How to Stop the Over-Regulation of Street Vendors
There probably isn't a more ideal place to be a street vendor than New York City. The density, huge population, high pedestrian concentration – all of these factors combine to make the city an almost perfect place to sell hot dogs or watches or handbags. But unless you're already a street vendor, the chances of becoming one are extremely low.
"With a legislative cap of only 853 licenses [for general merchandise], and a waiting list of thousands, the chance of obtaining a license at this time is unlikely," according to this informational sheet [PDF] from the city. Food vending permits are capped at about 5,100, and there are similarly long waiting lists to obtain these highly valuable permits.
According to the advocacy and industry group the Street Vendor Project at the Urban Justice Center, there are upwards of 20,000 vendors in the city, and maybe even more. Because of the shortage of permits and the difficulty of obtaining the ones there are, the majority of street vendors operate illegally.
This creates problems for the vendors – often low-income immigrants with few options for employment. These vendors run a high risk of being ticketed or shut down by city officials, and many of them have been. According to a recent study by researchers at the University of Wisconsin-Madison, more than 25,000 tickets are written to street vendors every year. The fines associated with those tickets can run as high as $1,000.
The report notes that as these fines build up, they can become oppressively expensive for vendors, even those with legitimate permits to operate. And while it makes sense to regulate vendors who may be serving food under unsafe conditions, the report found that most of the fines were levied for minor infractions unrelated to health and safety.
"You've got to be 10 feet from a crosswalk, less than 18 inches from the curb, your tables have to be 8 feet by 3 feet, you've got to be 20 feet from any building entrance, your permit has to be visible at all times," says Sean Basinski, director of the Street Vendor Project, which represents about 1,400 member vendors. "I could go on and on."

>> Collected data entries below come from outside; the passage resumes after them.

crystal  symmetry  case  method  remark  result
La₂InGe  Amm2  -  DFT-PBEsol  -  lowest optical phonon at the zone centre (negative if imaginary) 76.47 cm⁻¹
RbK₃Au₂P₂  Pm  neutral P monovacancy (site 1 of 2), 32 atoms per supercell  DFT (r2SCAN)  doubtful: the moment doesn't fit the electron count, so bands are partly filled on this k-mesh  net spin moment of the cell 0.793 μB; largest spin moment on one atom 0.038 μB
protactinium tetrachloride (110) surface  I4₁/amd  8.8 Å thick  LDA+SOC  doubtful: differences from other cells or methods may come from unequal k-meshes, smearings or other settings  largest spin moment on one atom 0.821 μB; largest orbital moment on one atom, in size 2.213 μB
La₂CoAlO₆  R3̄  -  hybrid DFT (HSE06)  doubtful: the cells may be in different spin or electronic states, so their differences needn't come from the stated change  calculated widest gap near the Fermi level 3.945 eV
Au₂In₂Bi  Cmc2₁  -  HISS  -  density of states within about 0.2 eV of the Fermi level 0.271 states/eV per atom
Cr4AgZnSe8  F-43m  -  MS0  doubtful: it includes the strain energy of another functional's geometry  energy of formation -0.7 eV per atom
Ti₅In₂N₃  R3̄m  Ge at the In position, on 1 of 8 sublattice sites  PET-OMat-S (machine-learned potential)  -  substitution energy -0.3 eV
V4CuTe8  F-43m  (001) surface, 16.1 Å film  DFT-PBEsol  -  net moment 0.4 μB per atom
Zr₂PdNi₃Al₂  P3m1  Sn at the Al position (next to 3 Ni and 3 Pd), on 1 of 8 sublattice sites  hybrid DFT (HSE06)  -  density of states within about 0.4 eV of the Fermi level 0.453 states/eV per atom
Ba₂UCoO₆  Fm3̄m  -  CHGNet 0.3.0 (machine-learned potential)  -  volume 15 Å³ per atom
Ca₂CuFeO₃S (100) surface  P4/nmm  3.7 Å thick  hybrid DFT (HSE06)  doubtful: the run may have ended in a false, metastable or unconverged electronic or spin state  density of states within about 0.2 eV of the Fermi level 0.154 states/eV per atom; spin polarisation near the Fermi level -68.39 %
FeCo₂B  -  (010) film, thickness ~10 Å, Ni replacing the outermost Co atoms  HSEsol  -  net moment 1.4 μB per atom
Sc₃CoAl₅  Amm2  -  AM05  -  density of states within about 0.4 eV of the Fermi level 0.554 states/eV per atom
FeMn₂S₄  Cm  neutral Fe monovacancy, 28 atoms per supercell  DFT-PBEsol  doubtful  density of states within about 0.4 eV of the Fermi level 0.708 states/eV per atom; spin polarisation near the Fermi level 8.89 %; net spin moment of the cell 0.302 μB; largest spin moment on one atom 3.216 μB
Ta₂Ru (110) surface  P4/mmm  9.0 Å thick  hybrid DFT (HSE06)  -  calculated band gap 0.0 eV
ZrIr₇  Fm3̄m  -  DFT (LDA)  -  density of states within about 0.4 eV of the Fermi level 0.755 states/eV per atom
Ti4TaRu  C2/m  (010) surface, 6.7 Å film  hybrid DFT (HSE06)  doubtful: it includes the strain energy of another functional's geometry  surface energy 2.3 J/m²
Sc₃Si (001) surface  Pnma  8.4 Å thick  hybrid DFT (HSE06)  -  calculated band gap 0.0 eV
RuCo5  P-3m1  Ir substituting for Co (site 4 of 5), 3.33% Ir  DFT-PBEsol  -  density of states within about 0.4 eV of the Fermi level 1.078 states/eV per atom; spin polarisation near the Fermi level -25.52 %; net spin moment of the cell 44.16 μB; largest spin moment on one atom 1.682 μB
silicon disulfide  P2₁/c  Bi at the Si position, on 1 of 12 sublattice sites  DFT (LDA)  doubtful: it includes the strain energy of another functional's geometry  substitution energy 3.1 eV
Rb₂TlInI₄  P2/m  Se at the I position (next to 2 In, 3 Rb and 1 Tl), on 1 of 16 sublattice sites  hybrid DFT (HSE06)  -  calculated widest gap near the Fermi level 2.024 eV; calculated gap between filled and empty levels 0.608 eV; net spin moment of the cell 1 μB; largest spin moment on one atom 0.258 μB
SrAg2In5  -  (010) film, about 12 Å thick (on the ordered crystal's own axes), with Tl for the outermost In  DFT-PBEsol  -  mean distance to the nearest neighbour 2.888 Å; height between the outermost atoms 11.78 Å; distance from a replaced site to the nearest atom of the rest of the film 3.015 Å
Ti₃Mn₂  P4/mmm  Re at the Mn position (site 1 of 2), on 1 of 16 sublattice sites  DFT-PBEsol  -  density of states within about 0.4 eV of the Fermi level 1.299 states/eV per atom; net spin moment of the cell 0.000 μB; largest spin moment on one atom 0.000 μB
Sc₅CoAg₄ (110) surface  P4/mmm  4.6 Å thick  DFT-PBEsol  -  surface energy 1.2 J/m²
ZrPtAl  P-62m  -  DFT-PBEsol  -  density of states within about 0.4 eV of the Fermi level 0.605 states/eV per atom
BaIrP (001) surface  Cmce  7.7 Å thick  hybrid DFT (HSE06)  -  calculated smallest direct gap 0.413 eV
WMo₃C₄ (100) surface  Pmn2₁  7.2 Å thick  DFT (r2SCAN)  -  work function 4.4 eV
triclinic CaGe₂O₅  -  As at the Ge position (site 3 of 3), on 1 of 8 sublattice sites  DFT (r2SCAN)  -  lattice constant a 5.383 Å; lattice constant b 5.578 Å; lattice constant c 6.899 Å; mean distance from the doped site to its 4 nearest neighbours 1.811 Å; change in volume per atom 0.068 %
Sr₂MnPt₃Si₄  C222  Pd at the Pt position (4-fold site), on 1 of 9 sublattice sites  HSEsol  -  density of states within about 0.4 eV of the Fermi level 0.344 states/eV per atom; spin polarisation near the Fermi level 4.95 %; net spin moment of the cell 11.4 μB; largest spin moment on one atom 4.085 μB
NpIr₂Si₂  P4/nmm  -  DFT (r2SCAN)  not the ground state  density of states within about 0.4 eV of the Fermi level 0.811 states/eV per atom; spin polarisation near the Fermi level 45.64 %; largest spin moment on one atom 3.473 μB
Pd7Al3  C2/m  -  DFT (LDA)  -  calculated band gap 0.0 eV
V2OF4  C2/c  -  r²SCAN+rVV10  -  volume 11 Å³ per atom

Simulation summary

YPdZn (space group Pnma), r2SCAN structure, axes b < a < c by r2SCAN + SOC => ballistic-limit conductance per cross-sectional area, current crossing the (001) plane 0.276 ×10¹⁵ S/m², ballistic-limit conductance per cross-sectional area, current crossing the (100) plane 0.436 ×10¹⁵ S/m², ballistic-limit conductance per cross-sectional area, current crossing the (010) plane 0.594 ×10¹⁵ S/m², ballistic-limit conductance per cross-sectional area, current crossing the (110) plane 0.597 ×10¹⁵ S/m², ballistic-limit conductance per cross-sectional area, current crossing the (101) plane 0.378 ×10¹⁵ S/m², ballistic-limit conductance per cross-sectional area, current crossing the (011) plane 0.542 ×10¹⁵ S/m²
TiP₂ (space group Pnma), r2SCAN structure, axes b < a < c by HSE06 hybrid DFT => ballistic-limit conductance per cross-sectional area, current crossing the (001) plane 0.109 ×10¹⁵ S/m², ballistic-limit conductance per cross-sectional area, current crossing the (100) plane 0.182 ×10¹⁵ S/m², ballistic-limit conductance per cross-sectional area, current crossing the (010) plane 0.192 ×10¹⁵ S/m², ballistic-limit conductance per cross-sectional area, current crossing the (110) plane 0.196 ×10¹⁵ S/m², ballistic-limit conductance per cross-sectional area, current crossing the (101) plane 0.167 ×10¹⁵ S/m², ballistic-limit conductance per cross-sectional area, current crossing the (011) plane 0.183 ×10¹⁵ S/m²
La₂Ni₃ (space group Cmce), r2SCAN structure, axes a < c < b by HSE06 hybrid DFT => ballistic-limit conductance per cross-sectional area, current crossing the (111) plane 0.390 ×10¹⁵ S/m²
MgPd5P (space group P4/mmm) by r2SCAN + SOC (remark: not checked against measurements) => ballistic-limit conductance per cross-sectional area, current crossing the (001) plane 0.449 ×10¹⁵ S/m², ballistic-limit conductance per cross-sectional area, current crossing the (100) plane 0.334 ×10¹⁵ S/m², ballistic-limit conductance per cross-sectional area, current crossing the (110) plane 0.357 ×10¹⁵ S/m², ballistic-limit conductance per cross-sectional area, current crossing the (101) plane 0.402 ×10¹⁵ S/m², ballistic-limit conductance per cross-sectional area, current crossing the (111) plane 0.398 ×10¹⁵ S/m², orientation-averaged ballistic conductance per unit area 0.406 ×10¹⁵ S/m²
Zr₃Ga₅ (space group Cmcm), r2SCAN structure, axes b < a < c by LAK => ballistic-limit conductance per cross-sectional area, current crossing the (001) plane 0.351 ×10¹⁵ S/m², ballistic-limit conductance per cross-sectional area, current crossing the (100) plane 0.313 ×10¹⁵ S/m², ballistic-limit conductance per cross-sectional area, current crossing the (010) plane 0.309 ×10¹⁵ S/m², ballistic-limit conductance per cross-sectional area, current crossing the (110) plane 0.311 ×10¹⁵ S/m², ballistic-limit conductance per cross-sectional area, current crossing the (101) plane 0.335 ×10¹⁵ S/m², ballistic-limit conductance per cross-sectional area, current crossing the (011) plane 0.334 ×10¹⁵ S/m²
ZrNi₂Al₅ (space group I4/mmm) by TASK (remark: not checked against measurements) => ballistic-limit conductance per cross-sectional area, current crossing the (001) plane 0.286 ×10¹⁵ S/m², ballistic-limit conductance per cross-sectional area, current crossing the (100) plane 0.507 ×10¹⁵ S/m², ballistic-limit conductance per cross-sectional area, current crossing the (110) plane 0.510 ×10¹⁵ S/m², ballistic-limit conductance per cross-sectional area, current crossing the (101) plane 0.493 ×10¹⁵ S/m², ballistic-limit conductance per cross-sectional area, current crossing the (111) plane 0.503 ×10¹⁵ S/m², orientation-averaged ballistic conductance per unit area 0.439 ×10¹⁵ S/m²
Ba2Bi (space group I4/mmm), r2SCAN structure by DFT (PBEsol) (remark: without dispersion, so weakly bound layers or chains may lie too far apart) => ballistic-limit conductance per cross-sectional area, current crossing the (001) plane 0.0564 ×10¹⁵ S/m², ballistic-limit conductance per cross-sectional area, current crossing the (100) plane 0.179 ×10¹⁵ S/m², ballistic-limit conductance per cross-sectional area, current crossing the (110) plane 0.166 ×10¹⁵ S/m², ballistic-limit conductance per cross-sectional area, current crossing the (101) plane 0.173 ×10¹⁵ S/m², ballistic-limit conductance per cross-sectional area, current crossing the (111) plane 0.164 ×10¹⁵ S/m²
shandite-type Pd₃Tl₂S₂, r2SCAN structure by LAK => ballistic-limit conductance per cross-sectional area, current crossing the (0001) plane 0.328 ×10¹⁵ S/m², ballistic-limit conductance per cross-sectional area, current crossing the (10-10) plane 0.309 ×10¹⁵ S/m², ballistic-limit conductance per cross-sectional area, current crossing the (11-20) plane 0.309 ×10¹⁵ S/m², ballistic-limit conductance per cross-sectional area, current crossing the (10-11) plane 0.303 ×10¹⁵ S/m²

formula  space group  system  measured  functional  remark  result
tin platinum sulfide SnPtS4  P-3m1, #164  -  -  r2SCAN+D3(BJ)  -  cell length a 3.600 Å; lattice parameter c 22.08 Å
Pd-Cu-Zn compound PdCu5Zn6  Cmmm, #65  (010) face, 17.2 Å slab  -  r2SCAN  -  nearest-neighbor distance averaged over all atoms 2.544 Å; film thickness measured between the outermost atomic centers 15.46 Å; shortest nearest-neighbor distance 2.488 Å
potassium lithium copper bromide KLiCu2Br4  I222, #23  (001) face, 8.3 Å slab  -  vdW-DF3-opt2  doubtful: it includes the strain energy of another functional's geometry  surface energy γ 0.17 J m-2
Ta4CoP  I422  -  -  PBEsol+DMFT  -  maximum dynamically screened moment of a d shell in the paramagnetic state 0.116 Bohr magnetons; largest instantaneous d-shell magnetic moment 1.460 Bohr magnetons
Ba6Au3Sb2As  Immm  -  -  PET-OMat-S (machine-learned potential)  -  Voigt–Reuss–Hill shear modulus 14.75 GPa; polycrystalline Young's modulus (Hill) 38.23 GPa; maximum phonon frequency at Γ (simulation cell) 106.2 cm^-1; energy of mixing ΔE_mix (reference states: Ba2AuSb and Ba2AuAs, both in space group Fm-3m) 0.149 meV per atom; VRH Poisson's ratio 0.296; longitudinal wave velocity of the polycrystalline aggregate 2.725 km/s
rhombohedral Sb2Te3  -  Bi replacing Sb (BiSb), site fraction 1/14  undoped Sb2Te3 (R-3m): band gap = 0.3 eV (300 K)  PBE0  -  calculated largest spacing between adjacent energy levels near the Fermi level 0.946 eV; calculated electronic gap between occupied and empty levels 0.946 eV
Mo3Al8  C2/m  -  -  optB88-vdW  -  DOS near EF (about ±0.4 eV) 0.194 states/eV per atom
Cd3Hg2SeTe4  R3m, #160  -  -  HSE06  -  calculated bandgap energy 0.60 eV
Rh-Au-Zn compound RhAu2Zn3  P4/mmm, #123  -  -  r2SCAN+SOC  -  DOS near EF (about ±0.4 eV) 0.255 states/eV per atom
MgCo  Fd-3m  -  -  r2SCAN  doubtful  formation energy 0.03 eV per atom
W-Pd-Ag compound WPd2Ag  P4/mmm, #123  (110) face, 7.9 Å slab  -  r2SCAN+D3(BJ)-ATM  -  work function 4.48 eV
TiTa4Mo5  P4/mmm  -  -  PET-OMAD-S (machine-learned potential)  -  formation energy -0.14 eV per atom
Ti4N3  Cmmm  Sn substituting for Ti (5-fold site), 1 in 16  -  r2SCAN  -  DOS near EF (about ±0.4 eV) 0.499 states/eV per atom
In2Ga3Sb5  I-4m2  neutral Ga vacancy (site 2 of 2), 30-atom cell, from the pure elements  -  PET-MAD-S 1.6+D3(BJ) (machine-learned potential)  -  defect formation enthalpy ΔHf 2.62 eV
HfSe3Te3Zr2  P3m1, #156  -  -  MS1  -  DOS near EF (about ±0.4 eV) 0.230 states/eV per atom
Co-Pt-Cu compound CoPt2Cu  R3m, #160  (11-20) face, 8.0 Å slab  -  r2SCAN  -  surface energy γ 2.06 J m-2
Ru-Ir-Co compound Ru2Ir3Co2  C2/m, #12  (100) face, 4.3 Å slab  -  PBEsol  -  work function 4.89 eV
Mg2Zn5Te7  Imm2  neutral Mg-on-Te antisite (site 4 of 4), 28-atom cell  -  optB86b-vdW  -  calculated largest spacing between adjacent energy levels near the Fermi level 0.750 eV; calculated electronic gap between occupied and empty levels 0.750 eV
Mg-Y-Pd compound Mg3YPd4  P4/mmm, #123  neutral Y vacancy defect (VY), 32-atom simulation cell, with respect to the elemental phases  -  PBEsol  -  defect formation enthalpy ΔHf 3.09 eV
strontium calcium oxide Sr3CaO4  Pm-3m, #221  neutral O vacancy defect (VO) (next to 2 Ca and 4 Sr), 32-atom simulation cell, with respect to the elemental phases  -  PBEsol  -  defect formation enthalpy ΔHf 6.45 eV
BSb2Ti6  P-62m, #189  Mo replacing Ti (MoTi) (14-fold site), site fraction 1/18  -  r2SCAN  -  cell length a 7.008 Å; lattice parameter c 3.522 Å; mean distance between the dopant and its 2 nearest neighbours 2.369 Å; volume change per atom -0.294 %
MoRh4Pt4  I4/mmm  (100) surface, 16.3 Å film  -  MS-B86bl  -  work function 4.98 eV
strontium technetium oxide Sr2TcO4  -  (001) slab, thickness ≈ 13 Å, Ba substituted for the outermost Sr  -  r2SCAN  -  DOS near EF (about ±0.2 eV) 0.301 states/eV per atom
La-Cu-Ga-Sn compound LaCu2GaSn  P4/nmm, #129  (100) face, 6.6 Å slab  -  SevenNet-0 (machine-learned potential)  doubtful: the cells may differ in a second way, such as a distortion that only some of them made, so their differences needn't come from the stated change  surface energy γ 0.88 J m-2
magnesium antimonide Mg7Sb  P-6m2, #187  -  -  OFR2  doubtful  DOS near EF (about ±0.4 eV) 0.424 states/eV per atom
yttrium gold copper silicide Y2AuCuSi2  P-6m2, #187  (11-20) face, 6.3 Å slab  -  r2SCAN  -  surface energy γ 1.62 J m-2
Ru-Ni-Cu-Al compound Ru2NiCuAl2  P4mm, #99  -  -  HSE06  -  DOS near EF (about ±0.4 eV) 0.616 states/eV per atom
La-Ag-Cu compound La2Ag3Cu2  C2/m, #12  In replacing Ag (InAg) (11-fold site), site fraction 1/12  -  r2SCAN+SOC  doubtful: it includes the strain energy of another functional's geometry  substitution energy E_sub -0.40 eV
β-CNb2  P-31m, #162  -  -  HISS  -  DOS near EF (about ±0.2 eV) 0.299 states/eV per atom
AgS2Sb (010)  Pnma, #62  9.6 Å slab  -  PET-OMat-S (machine-learned potential)  -  surface energy γ 0.16 J m-2
Ti-Nb-Sn compound TiNb2Sn  F-43m, #216  (110) face, 4.6 Å slab  -  WC  -  work function 4.05 eV
TiGeSe6  P-1  Zr substituting for Ti, 1 in 4  -  M05-2X  -  calculated largest spacing between adjacent energy levels near the Fermi level 2.874 eV; calculated electronic gap between occupied and empty levels 2.874 eV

Basinski, himself a former street vendor, says these regulations are overwhelmingly the focus of fines and tickets, and that the tickets often build up to a point where even licensed vendors can't pay. When they don't pay, their licenses can't be renewed.
This is also a problem for the city. According to the report, the more expensive the fines are, the less likely vendors are to pay them. Fines over $400 were paid only 25 percent of the time. Fines over $800 were paid only 7 percent of the time. Of the $15.8 million in vending fines levied by the city in 2009, $14.9 million were not paid. With the cost of enforcing vending rules totaling $7.4 million that year, fining vendors literally cost the city millions of dollars.
For the past few years, the Street Vendor Project has been pushing for the city to reduce the fines it levies, arguing that lower fines have a greater likelihood of being paid. A city council motion to reduce the maximum fine from $1,000 to $250 stalled in committee in April.
"All the politicians love to say how they love small businesses but there's not so much respect for street vendors," says Basinski. "It's important to see vendors as a part of the small business community."
Historically, they have been. Major retailers like Macy's and Bloomingdale's started out as street vendors. "Street peddler" was even an official occupation tracked by the U.S. Census until 1940, according to Alfonso Morales, an urban planning professor at the University of Wisconsin and co-author of the report on fines in New York City. He agrees with Basinski that vending should be considered a valid starting point for businesses, and that more should be done to encourage it. In the report, he argues that lowering fines would not only increase revenue for the city but also improve chances for vendors to grow their businesses.
"City officials are usually only looking at things cross-sectionally, not longitudinally. They're not considering that over the long run small investments that people make in themselves and their families can sometimes turn into large paybacks in entrepreneurial activities," says Morales. "Not always; small businesses fail all the time. But sometimes they pay great dividends."
But it's not just about lowering fines. "These are folks who add life to cities. And cities can find ways to comprehend them and their purposes and integrate them more completely into the city's larger purposes," Morales says. "There's a variety of ways that commerce can occur on the street, and it think that cities should clearly be interested in encouraging across that spectrum."
That means getting the city more involved in working with vendors, according to Basinski. He says cities like New York need to use their business development arms to do more to help vendors understand the rules and to develop their vending operations into sustainable and even expandable businesses.
"A city that has the money and has the resources to do it should be doing it," Basinski says.
In the meantime, his own organization is taking on these tasks, working with vendors to better understand how to work within the city's regulations and to improve their business standards. He's even partnering with other street vending associations all over the continent to form the Street Vendors Association of North America, an advocacy group aimed at helping vendors in other cities secure their rights and function as legitimate businesses.
"That's going to be good for the city," says Basinski. "It's going to get vendors to comply with the rules, and it's hopefully going to let vendors grow their businesses. And that grows the tax base."